490 F.2d 89
UNITED STATES of America, Plaintiff-Appellee,
Jimmy NOEL, Defendant-Appellant.
United States Court of Appeals, Sixth Circuit.
Argued Dec. 12, 1973.
Decided Jan. 10, 1974.
Stanley Fink, Memphis, Tenn., on brief, for defendant-appellant.
Thomas F. Turley, Jr., U.S. Atty., Robert F. Colvin, Asst. U.S. Atty., Western District of Tennessee, Memphis, Tenn., on brief, for plaintiff-appellee.
Before EDWARDS, CELEBREZZE and MILLER, Circuit Judges.
This is an appeal from judgments and sentences entered on a three-count indictment after a jury trial in the United States District Court for the Western District of Tennessee, Western Division. Appellant had been charged with violations of 21 U.S.C. 841 (1970), and 18 U.S.C. 2 (1970), for aiding and abetting and for serving as a principal in the sale and distribution of heroin.
On review of the briefs and appendices and oral arguments, the court finds that the record contains ample evidence from which the jury verdicts of guilty could properly have been entered.

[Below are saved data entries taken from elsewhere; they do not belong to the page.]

Computed values

formula & space group & case & method & remark & result \\
\hline
Ca$_4$Mg$_3$H$_{14}$ & #189 & - & r²SCAN & signs depend on the cell's orientation & r11 Pockels coefficient 0.58 pm/V \\
Ti2Ni-type Mg$_2$Pd & - & - & r²SCAN & - & plasma energy ħω_p 4.4 eV; v$_F$,rms 0.60 ×10⁶ m/s; total DOS at the Fermi level (both spins) 0.37 per eV per atom; electron–phonon coupling constant λ 0.27; electron-phonon coupling parameter for transport 0.28; phonon energy at which the cumulative transport electron-phonon coupling reaches half its total 13 meV \\
YSc(AsO$_4$)$_2$ & #119 & - & r²SCAN & - & vib. free energy (50 K) 75 meV/atom; vib. free energy (100 K) 73 meV/atom; vib. free energy (200 K) 65 meV/atom; vib. free energy (298 K) 50 meV/atom; vib. free energy (600 K) -32 meV/atom; vib. free energy (1000 K) -194 meV/atom \\
MnZr$_2$TaO$_8$ & #12 & - & r2SCAN+U & - & r.m.s. amplitude of vibration of tantalum parallel to the a axis at 298 K 0.064 Å; rms displacement of Ta along the b axis at 298 K 0.059 Å; rms displacement of Ta along c at 298 K 0.064 Å; r.m.s. amplitude of vibration of oxygen parallel to the a axis at 298 K 0.082 Å; rms displacement of O along the b axis at 298 K 0.082 Å; rms displacement of O along c at 298 K 0.075 Å \\
ZnCr$_2$VO$_6$ & #1 & - & HSE06 & - & ε$_{inf}$ 5.35; index of refraction (n) 2.31; Δn 0.110; R (below E$_g$) 0.157; electronic polarizability α$_e$ 14.0 Å³ per formula unit \\
CuRu$_2$(P$_2$O$_7$)$_2$ & #2 & - & r²SCAN & - & average on-site force constant of Cu 111 N/m; average on-site force constant of Ru 523 N/m; average on-site force constant of P 922 N/m; average on-site force constant of O 361 N/m \\
Cs$_2$SnI$_6$ & #225 & p-type carriers & HSE06 + spin-orbit coupling & - & maximum S²σ/τ at 300 K 8.9 ×10¹⁰ W/(m K² s); maximum S²σ/τ at 600 K 23 ×10¹⁰ W/(m K² s); maximum S²σ/τ at 900 K 33 ×10¹⁰ W/(m K² s) \\
Ag2CdGeS4 & Pna21 & holes & r2SCAN + spin-orbit coupling & The undoped crystal's own electrons and holes change the coefficient by 10 μV/K or more up to 10¹⁸ per cm³ at 900 K, and the second set's often at heavier doping and lower temperature too. Those values hang on the gap, and on giving electrons and holes the same relaxation time. r2SCAN usually makes a gap too narrow. HSE06 gives these bands a gap of 2.00 eV & S (900 K, doping 1e+18 cm⁻³) 751 μV/K; S (900 K, doping 1e+19 cm⁻³) 563 μV/K; S (900 K, doping 1e+20 cm⁻³) 366 μV/K; S (900 K, doping 1e+21 cm⁻³) 177 μV/K \\
norsethite BaMg(CO$_3$)$_2$ & #166 & p-type carriers & HSE06 + spin-orbit coupling & - & S (600 K, doping 1e+18 cm⁻³) 688 μV/K; S (600 K, doping 1e+19 cm⁻³) 490 μV/K; S (600 K, doping 1e+20 cm⁻³) 295 μV/K; S (600 K, doping 1e+21 cm⁻³) 120 μV/K \\
BaGa(BO$_3$)F$_2$ & #176 & - & r²SCAN & - & rms displacement of Ba along c at 298 K 0.089 Å; rms thermal displacement of Ba atoms normal to the c axis at 298 K 0.091 Å; rms displacement of Ga along c at 298 K 0.087 Å; rms thermal displacement of Ga atoms normal to the c axis at 298 K 0.071 Å; rms displacement of B along c at 298 K 0.095 Å; rms thermal displacement of B atoms normal to the c axis at 298 K 0.071 Å \\
ordered Hg$_{0.2}$Cd$_{0.8}$Se & #160 & - & r2SCAN+rVV10 & - & dω/dP of the highest-frequency phonon 4.8 cm-1/GPa; γ$_i$ of the highest-frequency mode 1.30; minimum mode Grüneisen parameter for frequencies at or above 50 cm-1 0.7; modulus of volume elasticity 54 GPa \\
Gd$_3$Al$_5$O$_{12}$ garnet & - & - & HSE06 & - & ε$_{inf}$ 3.39; index of refraction (n) 1.84; Δn 0.000; R (below E$_g$) 0.088; electronic polarizability α$_e$ 23.5 Å³ per formula unit \\
Ba2NdNbO6 & C2/m & - & r²SCAN & - & average on-site force constant of Ba 88 N/m; average on-site force constant of Nd 231 N/m; average on-site force constant of Nb 402 N/m; average on-site force constant of O 148 N/m \\
Ca2TiMoO6 & P-1 & - & r2SCAN+U and HSE06 & - & total (electronic + ionic) dielectric constant 70.7 \\
KTaB$_2$O$_6$ & #31 & - & r²SCAN & - & V/N 13.5 A^3/atom \\
C$_2$H$_{14}$Mn$_2$N$_2$O$_{10}$P$_2$ & #1 & - & r2SCAN+U+rVV10 and HSE06 & signs depend on the cell's orientation & piezoelectric coefficient d$_{21}$ 0.6 pC/N; piezoelectric coefficient d$_{22}$ -2.1 pC/N; piezoelectric coefficient d$_{23}$ 1.0 pC/N; piezoelectric coefficient d$_{24}$ 2.9 pC/N; piezoelectric coefficient d$_{25}$ 1.4 pC/N; piezoelectric coefficient d$_{26}$ -7.0 pC/N \\
Ti$_2$FePtSb$_2$ & #122 & - & r2SCAN + spin-orbit coupling & The undoped crystal's own electrons and holes change the coefficient by 10 μV/K or more up to 10¹⁹ per cm³ at 900 K, and the second set's often at heavier doping and lower temperature too. Those values hang on the gap, and on giving electrons and holes the same relaxation time. HSE06 gives these bands a gap of 1.55 eV & 600 K conductivity-to-relaxation-time ratio (undoped) 0.00070 ×10¹⁸ per Ω m s; 900 K conductivity-to-relaxation-time ratio (undoped) 0.033 ×10¹⁸ per Ω m s \\
CrV$_2$MoO$_6$ & #146 & temperature: 600 K & r2SCAN+U & - & third-order force as a percentage of the second-order force for classical thermal displacements 21; percentage contribution of four-phonon processes to the scattering of heat-carrying phonons 4; coherences' conductivity κ$_C$ as a percentage of total lattice thermal conductivity 5 \\
HfRuIrAl & #216 & - & HSE06 + spin-orbit coupling & - & intrinsic S at 300 K 154 μV/K; intrinsic S at 600 K 51 μV/K; intrinsic S at 900 K 27 μV/K \\
BaSrMgAsP & Cmc21 & - & r2SCAN+rVV10 & - & r.m.s. amplitude of vibration of phosphorus parallel to the a axis at 298 K 0.085 Å; rms displacement of P along the b axis at 298 K 0.098 Å; rms displacement of P along c at 298 K 0.117 Å \\
SrLaAgTe2S & Cmcm & holes & HSE06 + spin-orbit coupling & - & S (600 K, doping 1e+18 cm⁻³) 540 μV/K; S (600 K, doping 1e+19 cm⁻³) 346 μV/K; S (600 K, doping 1e+20 cm⁻³) 177 μV/K; S (600 K, doping 1e+21 cm⁻³) 62 μV/K \\
half-Heusler ZrCoSb & F-43m & - & r²SCAN & - & ε$_{inf}$ 17.0; phonon contribution to the static permittivity 9.27; index of refraction (n) 4.13; Δn 0.000; R (below E$_g$) 0.372; electronic polarizability α$_e$ 11.2 Å³ per formula unit \\
Zn$_2$InSbO$_6$ & #146 & - & r²SCAN & signs depend on the cell's orientation & piezoelectric modulus e$_{11}$ -0.32 C m⁻²; piezoelectric modulus e$_{14}$ -0.05 C m⁻²; piezoelectric modulus e$_{15}$ -0.36 C m⁻²; piezoelectric modulus e$_{22}$ 0.02 C m⁻²; piezoelectric modulus e$_{31}$ -0.89 C m⁻²; piezoelectric modulus e$_{33}$ -0.56 C m⁻² \\
NaMnF$_4$ & #14 & - & r2SCAN+U & - & average vibrational frequency of the sodium atoms 197 cm^-1; average vibrational frequency of the manganese atoms 301 cm^-1; average vibrational frequency of the fluorine atoms 290 cm^-1 \\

Additionally, we find no reversible error in the court's handling of voir dire of the prospective jurors, United States v. Carabbia, 381 F.2d 133 (6th Cir.), cert. denied, 389 U.S. 1007, 88 S.Ct. 564, 19 L.Ed.2d 602 (1967), nor in the rulings on admission or exclusion of evidence.
As to this latter question pertaining to the offer of polygraph evidence, see United States v. Tremont, 351 F.2d 144 (6th Cir. 1965), cert. denied, 383 U.S. 944, 86 S.Ct. 1198, 16 L.Ed.2d 207 (1966).
The principal issue argued before the court concerned whether or not the first two counts of the indictment represented in actuality the commission of only one crime. In this regard the first and second counts charged the defendant with aiding and abetting in the sale of 104 grams of a substance containing heroin, and another count of aiding and abetting in the sale of .76 grams of a substance containing heroin, both on the same day and through the same agent.
The government's testimony on this score, however, indicated that the sale arranged with appellant Noel pertained to two 'spoons' of heroin for two separate individuals. The security restrictions of the seller called for delivery by another person at a specific time and place and to only one party. We regard these facts as being such as to require differing substantive proofs as to the two offenses, and that as a consequence, convictions on the two counts were valid.
In addition, we note that the District Judge administered the same sentence on all three counts, with the sentences being designated to run concurrently.1
No other issues of merit being presented, we affirm the judgment of the District Court.